A milky-white statue of Lenin is in front of us; I have to get close to make sure it is what I think it is. This is what journalist Alexander Feduta describes as the Belarusian President Aleksandr Lukashenko’s successful attempt if not to stop then to really slow down time. I am tempted to say to Billie, ‘Look around, this is a ready-made slice of the Soviet Union for you. The Empire is long since dead but this is like its living museum.’ For a moment I wonder if there was a reason for us to be taken off the train to Kiev after all, because where else could Billie see such an embodied approximation of her mother’s childhood?
Since his election in 1994, Lukashenko, who is colloquially referred to as Bat’ka (slang for Father), has acquired international fame (or infamy). He is what is known euphemistically as a ‘colourful personality’, a former farm manager who styles himself as a man of the people and likes to be photographed in a combine harvester or next to one lucky cow. He is making the tiny country he leads famous too, for it is the last European dictatorship left standing. (Russia may still catch up, though not quite yet.) He cultivates friendships with Cuba and Iraq, and accuses Western countries of espionage and subversion. As we observe his crude, transparent, comical manipulations of his people we may fall over laughing but, whatever it is that Lukashenko does, it has been working for well over a decade. Alexander Feduta, an erstwhile press secretary for the president who has written extensively about his own radical change of heart, points out that Belarus is about ‘the only one of the post-Soviet states that not only does not conceal the ideological basis of its economic policies as well as the direction of its foreign policy, but is most sincerely proud of it’. Ideology, rather than shared ethnicity, blood, soil or language is the binding substance of ‘Project Independent Belarus’. All tertiary students are required to complete a university subject, ‘The Fundamentals of Belarusian Ideology’, just as several decades before, their parents and grandparents could not graduate without completing ‘The Foundations of Marxism–Leninism’. And this ideology is not strictly speaking simply neo-Soviet or neo-Communist. After all, Belarus is not a dazed former republic refusing to accept the demise of the Empire, it is a post-Soviet nation that has used parts of Soviet legacy and iconography for its own purposes. It retained the so-called Soviet middle class – teachers, doctors, engineers, who work for the government and depend on the government for their livelihood. This Soviet middle class, to which my parents belonged, no longer exists in Russia, where even those people in the government’s employ have to seek other sources of income to survive.
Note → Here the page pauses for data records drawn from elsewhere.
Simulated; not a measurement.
{"formula": "CaGa8", "space_group": "I4/mmm", "property": "relaxed structure and formation energy", "method": {"name": "r²SCAN", "program": "dft", "known_error": "On alloys and other crystals with few anions or none in our tests, it missed measured formation enthalpies by 0.05 eV per atom and volumes by 1.5% on average. Its competing phases and elements may have used any of our builds. Put on one zero, their energies agreed within 0.13 meV per atom in nine of ten, but about one magnetic run in fifty ended in another state."}, "notes": ["The hull is built from a list of measured and predicted phases of these elements, in the same method. Most of those were relaxed by a learned potential and then loosely by DFT, which in a few left the potential's cell as it was.", "The states at the Fermi level are averaged over about 0.1 eV.", "A label such as Ga1 counts that element's sites, in the structure's order.", "The formation energy is relative to fcc Ca and α-Ga.", "Our list of phases has no other structure of this formula, so none was compared."], "values": {"formation_energy_eV_per_atom": -0.062, "energy_above_hull_meV_per_atom": 172, "cohesive_energy_eV_per_atom": 2.82, "band_gap_eV": 0.0, "states_at_fermi_level_per_eV_per_atom": 0.35, "unenhanced_sommerfeld_coefficient_mJ_per_K2_per_mol_of_atoms": 0.82, "density_g_per_cm3": 5.77, "volume_Å3_per_atom": 19.13, "magnetic_order": "none", "dimensions_of_bonding": 3, "is_polar": false, "nearest_neighbours_Å": {"Ga–Ga": 2.7, "Ca–Ga": 3.11}, "neighbours": {"Ca": "12 Ga (4 at 3.11 and 8 at 3.17 Å) [cuboctahedron]", "Ga1": "10 Ga at 2.74 to 3.27 Å and 2 Ca at 3.17 Å [cuboctahedron]", "Ga2": "11 Ga at 2.70 to 3.09 Å and 1 Ca at 3.11 Å [cuboctahedron]"}, "lowest_mixture_of_other_formulas": [{"formula": "CaGa4", "space_group": "I4/mmm", "share_of_atoms": 0.556, "formation_energy_eV_per_atom": -0.422, "structure_is_from": "the Materials Project"}, {"formula": "Ga", "share_of_atoms": 0.444}], "energy_above_that_mixture_meV_per_atom": 172}, "structure": {"cell": {"a": 8.92, "c": 4.327}, "sites": [["Ca", "2a", 0, 0, 0], ["Ga", "8h", 0.3167, 0.3167, 0], ["Ga", "8i", 0.3485, 0, 0]], "relaxed_in": "r²SCAN", "before_relaxation": {"source": "a guess, made by putting other elements into a known structure and scaling its cell", "space_group": "I4/mmm", "cell": {"a": 9.248, "c": 4.197}, "sites": [["Ca", "2a", 0, 0, 0], ["Ga", "8h", 0.3288, 0.3288, 0], ["Ga", "8i", 0.3373, 0, 0]]}}, "notes_on_the_results": {"notes": ["DFT reaches this structure both by itself and after a learned potential has taken the relaxation's first steps. No distortion of lower symmetry was looked for, except any that an order of spins or orbitals brings, so the crystal may be unstable against one.", "No moments survive from a start with parallel spins."]}, "run_times": {"relaxation_and_ground_state": ["The learned potential PET-MAD, first guess at the structure, which DFT may not use (9 atoms): 13 s on 4 vCPUs (Intel Xeon).", "r²SCAN single point, 5 runs (9 atoms): from 7 s (180 k-points, light settings) to 17 s (648 k-points) on 4 vCPUs, summing to 53 s.", "r²SCAN relaxation, 3 runs (9 atoms, 320 k-points): from 5 s (2 steps) to 15 s (12 steps) on 16 vCPUs (AMD EPYC), summing to 29 s.", "r²SCAN relaxation (9 atoms, 81 k-points, 6 steps): 11 s on 4 vCPUs (Intel Xeon).", "r²SCAN single point with band energies (9 atoms, 320 k-points, bands at 140 k-points): 8 s on 16 vCPUs (AMD EPYC).", "Together these used 15 vCPU-minutes."]}}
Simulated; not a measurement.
{"formula": "AgAu2", "space_group": "Cmcm", "property": "orbital make-up of the electronic states", "method": {"name": "r²SCAN, with Löwdin's projections of the states", "program": "our DFT code", "known_error": "In our tests on 61 crystals, our DFT code and VASP agreed within 0.05 eV on a centre and 1 point on a share nine times in ten, but another choice of orbitals often changes a share by 10 to 60% of itself, and typically moves a centre by 0.1 eV, or by 0.3 for an early metal's d and 0.7 for a metal's p."}, "notes": ["Our DFT code projects the states on free atoms' orbitals, made orthogonal by Löwdin's method, and our own script averages over energy, so counts and shares are approximate.", "A shell's centre is the mean energy of the middle 80% of its filled states, over all its element's atoms, and its marks are the means around their 10% and 90% points. Its count includes its share of the bonds, so a formally empty shell has one too.", "Energies are from the Fermi level, and states are counted down to −12 eV. A shell may have gaps between its marks, so its centre is a mean and needn't be a level. Weight in a distant band can pull a mark far out, and the centre too.", "Densities of states are of both spins, and are converged to about 5%, except beside narrow peaks and in dips. Those at the Fermi level are averaged over about 0.1 eV, so beside a steep edge they take in its tail.", "These states are calculated without spin–orbit coupling, which would split Au 5d."], "caution": "Some of these results are doubtful; see the notes after them.", "structure": {"cell": {"a": 4.113, "b": 12.348, "c": 4.117}, "sites": [["Ag", "4c", 0, 0.0834, 0.25], ["Au", "4c", 0, 0.4177, 0.25], ["Au", "4c", 0, 0.7493, 0.25]], "relaxed_in": "r²SCAN", "starting_structure": "a calculated one from the Alexandria database"}, "values": {"filled_shells": {"Ag 4d": {"electrons_per_atom": 9.9, "centre_eV": -4.61, "lower_mark_eV": -6.3, "upper_mark_eV": -2.9}, "Au 5d": {"electrons_per_atom": 9.8, "centre_eV": -4.29, "lower_mark_eV": -6.3, "upper_mark_eV": -2.5}}, "states_at_the_fermi_level_per_eV_per_atom": 0.25, "mean_states_per_eV_per_atom_in_ranges_from_the_fermi_level": {"−1.5 to 0 eV": 0.25, "−0.3 to 0 eV": 0.26, "0 to 0.3 eV": 0.27, "0 to 1.5 eV": 0.26}, "shares_at_the_fermi_level_percent": {"Au 5d": 20, "Ag 4d": 6, "the rest": 74}, "states_at_the_fermi_level_per_eV_per_atom_of_its_element": {"Ag 4d": 0.044, "Au 5d": 0.074}}, "ground_state": {"method": "r²SCAN", "program": "our DFT code", "energy_above_hull_meV_per_atom": 3, "magnetic_order": "none"}, "notes_on_the_results": {"notes": ["Within 1.5 eV of the Fermi level the density of states, per eV and atom and averaged over about 0.1 eV, is highest (0.28) at −0.05 eV. Within 1.5 eV of the Fermi level it is lowest (0.22) at −0.40 eV.", "The rest of the states lies in shells that aren't named, such as most elements' outer s, or in no orbital, as between the atoms. At the Fermi level it is so large that the named shells are a poor description. Most metals' empty p shells aren't projected on, so their neighbours' counts and shares take in part of that weight."]}, "run_times": {"this_property": ["Our DFT code, r²SCAN single point with density of states (6 atoms, 9×9×9 k-mesh, 4,624-point k-mesh for the density of states): 21 s on 16 vCPUs (AMD EPYC)."]}}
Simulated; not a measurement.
{"formula": "Mg2Zn4Ga3", "space_group": "P-1", "property": "Bader charges", "method": {"name": "r²SCAN, with Bader's analysis of the density", "program": "our DFT code", "known_error": "In our tests on over 100 crystals, our DFT code's and VASP's mean charges of an element differed by 0.01 e in the median, and by about 0.3 e at most, in perchlorates, where our DFT code's match a calculation with all the electrons."}, "notes": ["Sites are numbered by element in the order of the structure's list, and are given only where an element's atoms differ by 0.05 e or more.", "A Bader charge is not an oxidation state: in a salt it's usually smaller, and in an alloy it also counts how the atoms share the space.", "Our own script averages the atoms' charges, and gives any maximum of the density on a bond between two like atoms of a non-metal or metalloid to those atoms.", "Electrons between the atoms, as in an electride, count as an atom's unless the density has a maximum there.", "The remaining notes are on the crystal's structure and ground state.", "The crystal's structure is within 0.1 Å of space group C2/m."], "values": {"mean_charges_e": {"Mg": 1.58, "Zn": -0.37, "Ga": -0.56}, "charges_of_unlike_sites_e": {"Zn1": -0.52, "Zn2": -0.22, "Ga1": -0.67, "Ga2": -0.5}, "mean_basin_volumes_Å3": {"Mg": 6.8, "Zn": 18.0, "Ga": 22.0}}, "structure": {"cell": {"a": 4.112, "b": 5.233, "c": 8.124, "alpha": 71.97, "beta": 75.51, "gamma": 66.99}, "sites": [["Mg", "2i", 0.4995, 0.2657, 0.7351], ["Zn", "2i", 0.215, 0.8556, 0.7133], ["Zn", "2i", 0.2655, 0.3794, 0.0896], ["Ga", "1a", 0, 0, 0], ["Ga", "2i", 0.1427, 0.278, 0.4393]], "relaxed_in": "r²SCAN", "starting_structure": "a calculated one from the Alexandria database"}, "ground_state": {"method": "r²SCAN", "program": "our DFT code", "energy_above_hull_meV_per_atom": 59, "magnetic_order": "none"}, "run_times": {"this_property": ["Our DFT code, r²SCAN single point with Bader charges (9 atoms, 700 k-points): 26 s on 16 vCPUs (AMD EPYC)."]}}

For the five US dollars we spend at a grocery store not far from the train station, Billie and I eat like kings. For dessert we buy crème brûlée and the Eskimo ice-cream of my childhood, which tasted like angel’s tears dripped in fructose. With hours to kill before our train arrives in the middle of the night, we get a rest room – fourteen thousand Belarusian roubles for twelve hours – with two single beds and no heating (even though it is European autumn). The rest room attendant has layer upon layer of jumpers and shawls wrapped around her. In the basement, the cloakroom attendant snoozes on the table underneath her artificial fur coat. Desperate for some sleep, Billie and I put on everything we have with us, and then on top of that we don our coats, boots, hats and gloves. In this state, barely able to move our limbs, we throw ourselves onto our beds.
‘How is it possible to fall asleep in your coat and boots?’ Billie is puzzled and amused at once.
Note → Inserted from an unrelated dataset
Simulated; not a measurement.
{"formula": "ZrPd3Au3", "space_group": "P6_3/m", "property": "electric field gradients and quadrupole couplings", "method": {"name": "r²SCAN", "program": "our DFT code", "known_error": "In our tests on 74 crystals, 83 quadrupole couplings of various elements lay typically 10% from the measured ones, and within 25% four times in five, though small ones can be far off."}, "notes": ["The gradients are for atoms at rest. Vzz is the tensor's principal value of largest size. A coupling is the size of eQVzz/h, for the isotope's tabulated quadrupole moment Q (Stone, IAEA, INDC(NDS)-0833, 2021). The gradients are calculated with harder PAW data than usual, which can change the gradients at elements other than Au by about a tenth.", "Spin–orbit coupling is left out, which can move the gradients at and beside Au. In our tests it moved some heavy elements' by next to nothing, and Bi's in Bi₂Se₃ by over half.", "The gradient at Pd is what is left of large parts that cancel. In our repeats of gradients over 0.3 × 10²¹ V/m² that passed our other checks, our DFT code's and VASP's sizes differed by over a quarter at 3 of 36 sites of Pd and 12 of 55 of Pt."], "caution": "Some of these results are doubtful; see the notes after them.", "structure": {"cell": {"a": 7.554, "c": 4.762}, "sites": [["Zr", "2c", "1/3", "2/3", 0.25], ["Pd", "6h", 0.052, 0.2438, 0.25], ["Au", "6h", 0.4662, 0.3706, 0.25]], "relaxed_in": "r²SCAN", "starting_structure": "a calculated one from the Alexandria database"}, "values": {"sites": {"Zr": {"Vzz_1e21_V_per_m2": 0.72, "asymmetry": 0.0, "isotope": "91Zr", "quadrupole_coupling_size_MHz": 3.08, "highest_NQR_line_MHz": 0.923}, "Pd": {"Vzz_1e21_V_per_m2": 5.61, "asymmetry": 0.32, "isotope": "105Pd", "quadrupole_coupling_size_MHz": 89.5, "highest_NQR_line_MHz": 26.4}}}, "ground_state": {"method": "r²SCAN", "program": "our DFT code", "energy_above_hull_meV_per_atom": 75, "magnetic_order": "none"}, "notes_on_the_results": {"notes": ["By Löwdin's projections, Au's d orbitals hold 9.63 electrons, and dxy + dx²−y² − (dxz + dyz)/2 − dz² is −0.04, with z along the axis of Vzz. These counts move charge from anions to cations, so they compare only between sites with like neighbours, and to about 0.03 electron. A positive imbalance makes Vzz more positive, but uneven p orbitals, which aren't counted, often outweigh it.", "At Zr and Pd, a coarser mesh of k-points may change the gradient by up to a quarter, or by 0.04 × 10²¹ V/m² where it is small."]}, "run_times": {"this_property": ["Our DFT code, r²SCAN single point with electric field gradients, 2 runs (14 atoms, 800 eV cutoff): 26 s (539 k-points) and 64 s (1,050 k-points) on 16 vCPUs (Intel Xeon).", "Our DFT code, r²SCAN single point (14 atoms, 539 k-points): 18 s on 16 vCPUs (Intel Xeon).", "Together these used 29 vCPU-minutes."]}}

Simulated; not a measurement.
{"formula": "AgNbTe2", "space_group": "Cm", "property": "Bader charges", "method": {"name": "r²SCAN+rVV10, with Bader's analysis of the density", "program": "our DFT code", "known_error": "In our tests on over 100 crystals, our DFT code's and VASP's mean charges of an element differed by 0.01 e in the median, and by about 0.3 e at most, in perchlorates, where our DFT code's match a calculation with all the electrons."}, "notes": ["Sites are numbered by element in the order of the structure's list, and are given only where an element's atoms differ by 0.05 e or more.", "A Bader charge is not an oxidation state: in a salt it's usually smaller, and in an alloy it also counts how the atoms share the space.", "Our own script averages the atoms' charges, and gives any maximum of the density on a bond between two like atoms of a non-metal or metalloid to those atoms.", "Electrons between the atoms, as in an electride, count as an atom's unless the density has a maximum there.", "The values leave out spin–orbit coupling.", "The remaining notes are on the crystal's structure and ground state.", "r²SCAN+rVV10 puts Cu's and Ag's filled d levels too high, so such a compound's gap is typically 0.6 to 1.1 eV too narrow, and can close."], "structure": {"cell": {"a": 16.88, "b": 3.675, "c": 6.677, "beta": 108.75}, "sites": [["Ag", "2a", 0, 0, 0], ["Ag", "2a", 0.0146, 0, 0.5909], ["Nb", "2a", 0.2376, 0, 0.6185], ["Nb", "2a", 0.7506, 0, 0.2671], ["Te", "2a", 0.1571, 0, 0.9513], ["Te", "2a", 0.3732, 0, 0.4751], ["Te", "2a", 0.6115, 0, 0.3986], ["Te", "2a", 0.8343, 0, 0.9412]], "relaxed_in": "r²SCAN+rVV10", "starting_structure": "a calculated one from the Alexandria database"}, "values": {"mean_charges_e": {"Ag": 0.2, "Nb": 1.02, "Te": -0.61}, "charges_of_unlike_sites_e": {"Ag1": 0.15, "Ag2": 0.25, "Te1": -0.56, "Te2": -0.63, "Te3": -0.68, "Te4": -0.56}, "mean_basin_volumes_Å3": {"Ag": 21.9, "Nb": 16.0, "Te": 30.0}}, "ground_state": {"method": "r²SCAN+rVV10", "program": "our DFT code", "energy_above_hull_meV_per_atom": 93, "magnetic_order": "none"}, "run_times": {"this_property": ["Our DFT code, r²SCAN+rVV10 single point with Bader charges (8 atoms, 480 k-points): 24 s on 16 vCPUs (Intel Xeon)."]}}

‘If you need to sleep, you will,’ I reply. ‘It is not that bad actually. We have beds to stretch out on, we have warm clothing, no one is bothering us. A real traveller can sleep standing up if need be.’
‘Yes, actually, it is not that bad,’ says Billie. ‘It’s good for the book too.’ She quickly gets up to take a photo of me. I look too ridiculous for this moment, drowning in my own clothes, not to be captured for eternity. One day her kids will laugh, looking at this photo of their grandma. As Billie gets back into bed I make a wish. It is very simple. If my daughter, despite the utter weirdness and discomfort of our sleeping arrangements, and in the face of everything else we have been through in the past twenty-four hours, manages to fall asleep here and now, then everything will be OK. OK not just on this trip, but in general, in our lives. I close my eyes and doze off. When I open them reluctantly, Billie is asleep.
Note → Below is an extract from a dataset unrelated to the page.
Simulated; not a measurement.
{"formula": "Y2Ru2Si2B", "space_group": "C2/m", "property": "plasma frequency and Fermi velocity", "method": {"name": "r²SCAN", "program": "The DFT code and BoltzTraP2 26.3.1", "known_error": "In our tests on 28 metals, its plasma frequencies missed the measured ones by 13% in the median and were mostly too high, most of all in the magnets Fe and FeSn, at 1.7 and 2.6 times the measured."}, "notes": ["BoltzTraP2 interpolated the bands from 1224 irreducible k-points. The sums over the Fermi surface are at 300 K, without spin–orbit coupling. The plasma frequency is Drude's, unscreened. All electrons are taken to have one mean free path λ, which isn't calculated. Correlations that make electrons heavier are left out."], "structure": {"cell": {"a": 10.787, "b": 4.142, "c": 6.928, "beta": 128.83}, "sites": [["Y", "4i", 0.4358, 0, 0.1731], ["Ru", "4i", 0.2123, 0, 0.3172], ["Si", "4i", 0.1558, 0, 0.6009], ["B", "2a", 0, 0, 0]], "relaxed_in": "r²SCAN", "starting_structure": "a calculated one from the Alexandria database"}, "values": {"plasma_frequency_eV": 3.06, "rms_fermi_velocity_1e5_m_per_s": 4.25, "resistivity_times_mean_free_path_1e-16_ohm_m2": 24.0, "lowest_plasma_frequency_eV": 2.06, "highest_plasma_frequency_eV": 3.51, "resistivity_times_mean_free_path_along_best_axis_1e-16_ohm_m2": 19.0, "resistivity_times_mean_free_path_along_worst_axis_1e-16_ohm_m2": 43.8}, "ground_state": {"method": "r²SCAN", "program": "dft", "energy_above_hull_meV_per_atom": 0, "magnetic_order": "none"}, "notes_on_the_results": {"notes": ["The plasma frequency is 3.51 eV along b, 3.39 at 6° from the normal to the bc plane and 2.06 at 6° from c, with a root mean square of 3.06. On their own k-mesh, these sums have 0.34 states per eV and atom at the Fermi level.", "The resistivity times λ is 19.0 × 10⁻¹⁶ Ω m² along b, 20.2 at 5° from the normal to the bc plane and 43.8 at 5° from c, with a harmonic mean of 24.0."]}, "run_times": {"this_property": ["r²SCAN single point with band energies, 5 runs (7 atoms, 360 k-points): from 9 s (bands at 176 k-points) to 18 s (bands at 1,224 k-points) on 16 vCPUs (AMD EPYC), summing to 64 s.", "BoltzTraP2, band interpolation and Boltzmann transport, 3 runs (7 atoms, 4 bands): from 3 s (176 irreducible k-points) to 8 s (1,224 irreducible k-points) on 4 vCPUs, summing to 14 s.", "Together these used 18 vCPU-minutes."]}}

In the middle of the night we board the train for Kiev. It is about 3 am when we approach Teryuha railway border crossing. I hear Sidorov’s voice before he comes through the door of our cabin. He is ordering the train attendant – a man in his thirties – to turn the lights on everywhere. Sidorov takes our dark-blue Australian passports and, satisfied, returns them to us with a smirk.
‘See,’ he says, ‘and you were worried. Now everything is in order. You can get to your Ukraine.’
‘Yes,’ I say, ‘we had a great time in Gomel, cultural leisure and all.’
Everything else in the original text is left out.